Tuesday, August 19, 2014

Ann Hood "Beginnings" Response

As Hood describes how opening sentences introduce the protagonist, I wonder whether she is disguising herself beneath her premise. While reading the story’s first paragraph about how painstakingly Hood composes her first paragraphs, it strikes me that even as candid as an author appears, the message given is carefully composed, and may be crafted to merely simulate honesty. Hood echoes the self doubt she is describing in phrases like “the opening paragraph–no, the opening page–has to do so much….” .
I was struck by the concept originated by Richard Hugo that Hood brings up, that of a story’s “two beginnings,” the true beginning discovered while writing and the beginning “triggered” by the writer’s initial interest.

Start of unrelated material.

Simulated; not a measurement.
{"formula": "Sr3Y3MgSe8", "space_group": "R-3m", "property": "orbital make-up of the electronic states", "method": {"name": "r²SCAN+rVV10, with Löwdin's projections of the states", "program": "our DFT code", "known_error": "In our tests on 61 crystals, our DFT code and VASP agreed within 0.05 eV on a centre and 1 point on a share nine times in ten, but another choice of orbitals often changes a share by 10 to 60% of itself, and typically moves a centre by 0.1 eV, or by 0.3 for an early metal's d and 0.7 for a metal's p."}, "notes": ["Our DFT code projects the states on free atoms' orbitals, made orthogonal by Löwdin's method, and our own script averages over energy, so counts and shares are approximate.", "A shell's centre is the mean energy of the middle 80% of its filled states, over all its element's atoms, and its marks are the means around their 10% and 90% points. Its count includes its share of the bonds, so a formally empty shell has one too.", "Energies are from the Fermi level, and states are counted down to −17 eV. A shell may have gaps between its marks, so its centre is a mean and needn't be a level. Weight in a distant band can pull a mark far out, and the centre too.", "Densities of states are of both spins, and are converged to about 5%, except beside narrow peaks and in dips. Those at the Fermi level are averaged over about 0.1 eV, so beside a steep edge they take in its tail.", "The rest of the states lies in shells that aren't named, such as most elements' outer s, or in no orbital, as between the atoms. Most metals' empty p shells aren't projected on, so their neighbours' counts and shares take in part of that weight.", "The empty d shell of Sr is projected on for the shares, and not for the counts.", "The d shells of Sr and Y are wide enough to take in part of the neighbours' states, so their weight in the filled states and at the Fermi level can be too high.", "These states are calculated without spin–orbit coupling, which would split Se 4p."], "structure": {"cell": {"a": 8.249, "c": 21.142}, "sites": [["Sr", "9d", 0.5, 0, 0.5], ["Y", "9e", 0.5, 0, 0], ["Mg", "3a", 0, 0, 0], ["Se", "6c", 0, 0, 0.2563], ["Se", "18h", 0.1638, 0.8362, 0.074]], "relaxed_in": "r²SCAN+rVV10", "starting_structure": "a calculated one from the Alexandria database"}, "values": {"filled_shells": {"Y 4d": {"electrons_per_atom": 1.9, "centre_eV": null, "lower_mark_eV": null, "upper_mark_eV": -1.2}, "Se 4p": {"electrons_per_atom": 5.0, "centre_eV": -3.99, "lower_mark_eV": -5.3, "upper_mark_eV": -2.7}}, "states_at_the_fermi_level_per_eV_per_atom": 0.21, "mean_states_per_eV_per_atom_in_ranges_from_the_fermi_level": {"−1.5 to 0 eV": 0.044, "−0.3 to 0 eV": 0.19, "0 to 0.3 eV": 0.25, "0 to 1.5 eV": 0.34}, "shares_at_the_fermi_level_percent": {"Y 4d": 60, "Sr 4d": 30, "Se 4p": 6, "the rest": 5}, "states_at_the_fermi_level_per_eV_per_atom_of_its_element": {"Sr 4d": 0.32, "Y 4d": 0.64, "Se 4p": 0.024}}, "ground_state": {"method": "r²SCAN+rVV10", "program": "our DFT code", "energy_above_hull_meV_per_atom": 48, "magnetic_order": "none"}, "notes_on_the_results": {"notes": ["Part of Y 4d lies far down, among the s bands, which pull its lower mark down to −12.1 eV, and can pull its centre too, which comes out at −4.70 eV, so neither is given as a value.", "Within 1.5 eV of the Fermi level the density of states, per eV and atom and averaged over about 0.1 eV, is highest (0.67) at +1.40 eV. Unaveraged, it is under 0.002, as in a gap or a very light band, from about −2.29 to −0.54 eV.", "The remaining notes are on the crystal's structure and ground state.", "The ground state's Fermi level lies about 0.5 eV above a gap of about 1.7 eV, with 1 electron between them for every 15 atoms."]}, "run_times": {"this_property": ["Our DFT code, r²SCAN+rVV10 single point with density of states, 2 runs (15 atoms, 6×6×6 k-mesh, 10×10×10 k-mesh for the density of states): 55 to 67 s each on 16 vCPUs (Intel Xeon).", "Of these, the runs added for the analysis of the shells (methods run: r²SCAN+rVV10) used 15 vCPU-minutes.", "Of these, the runs added for the analysis of the Fermi level (methods run: r²SCAN+rVV10) used 18 vCPU-minutes.", "A calculation may also rest on runs that weren't added for it."]}}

The criticism that a story with these two beginnings often receives, that the story only begins several pages past the “triggering” beginning, is one I have often received in workshops of my short stories!
As soon as I began reading this story, my mind was drawn again and again to one of my favorite novels, Jeffrey Eugenides’ Middlesex. I was delighted, when I reached the end of “Beginnings,” to see that Hood shares my admiration. From this first admittedly long line, readers gain much information about the story that will follow. They are simultaneously alerted to the nontraditional nature of the narrator, the elegiac nature of the style, and the vantage point of the story, that of an adult looking back on a turbulent and conflicted teenage time. 
The use of the “old saw” opening line of “Once upon a time…” is certainly trite, but I think it can be effective when combined with a sentence that juxtaposes the innocent, fairy-tale like quality of the beginning phase. I find myself drawn to in media res opening lines, as they immediately engage and provide an active challenge to the reader. 


Now, this assignment completed, I’m off to obsessively scrutinize the first line of everything I’ve ever written!

1 comment:

  1. Good analysis of Middlesex. You can see that looking at other writers is one of the best ways to figure out how to write. I love how she was able to come up with all these categories simply by going to her bookshelves and looking only at openings.